The Business Times

Japan's Fukuoka, Eighteenth Bank postpone planned integration

Published Tue, Jul 25, 2017 · 08:23 AM

[TOKYO] Fukuoka Financial Group Inc and Eighteenth Bank, both based in southern Japan, said on Tuesday they would indefinitely put on hold plans to integrate their operations, citing anti-monopoly issues.

Last year, Fukuoka Financial Group, the largest banking group on Japan's southern-most main island of Kyushu, said it planned to buy Eighteenth Bank with an intention of merging it with Shinwa Bank, which it controls.

"We will continue our efforts to achieve the integration soon," the two banking groups said in a statement.

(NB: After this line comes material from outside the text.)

According to r2SCAN, Ta3In (space group P4/mmm) (-2.4% biaxial strain in the (100) plane) has a computed electronic band gap of 0.00 eV.

According to rev-vdW-DF2, Hf3Te2 (space group I4/mmm) (+4.5% uniaxial strain along [100]) has a computed electronic band gap of 0.00 eV.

The banks said they would delay the integration plans, saying they were still under review by the country's Fair Trade Commission, and did not give a specific date for the merger.

The merger had already been postponed once by six months to October from April. Sources had said last month that the merger may be delayed for a second time.

Japan's regional banks have struggled as the country's dwindling population has led to weaker loan demand. Banks'profits are also being squeezed by thin lending margins under the Bank of Japan's negative rates policy.

Sources have said the Fair Trade Commission (FTC) was objecting to the merger because the combined entity would control about 70 per cent of loans in Nagasaki prefecture, where Shinwa Bank and Eighteenth Bank operate, undermining competition.

Some analysts and experts have warned that it would be hard for the bank to mollify the FTC's anti-monopoly concerns, although Nana Otsuki, chief analyst at Monex Group Inc, said that modern transportation systems and the use of the internet have loosened the grip any bank could have over a local market.

"The meaning of borders between prefectures has become less significant," Ms Otsuki said.

Two smaller banks in Niigata prefecture Sea of Japan coast, Daishi Bank Ltd and Hokuetsu Bank Ltd, have also agreed to merge their operations and are awaiting authorities' approval.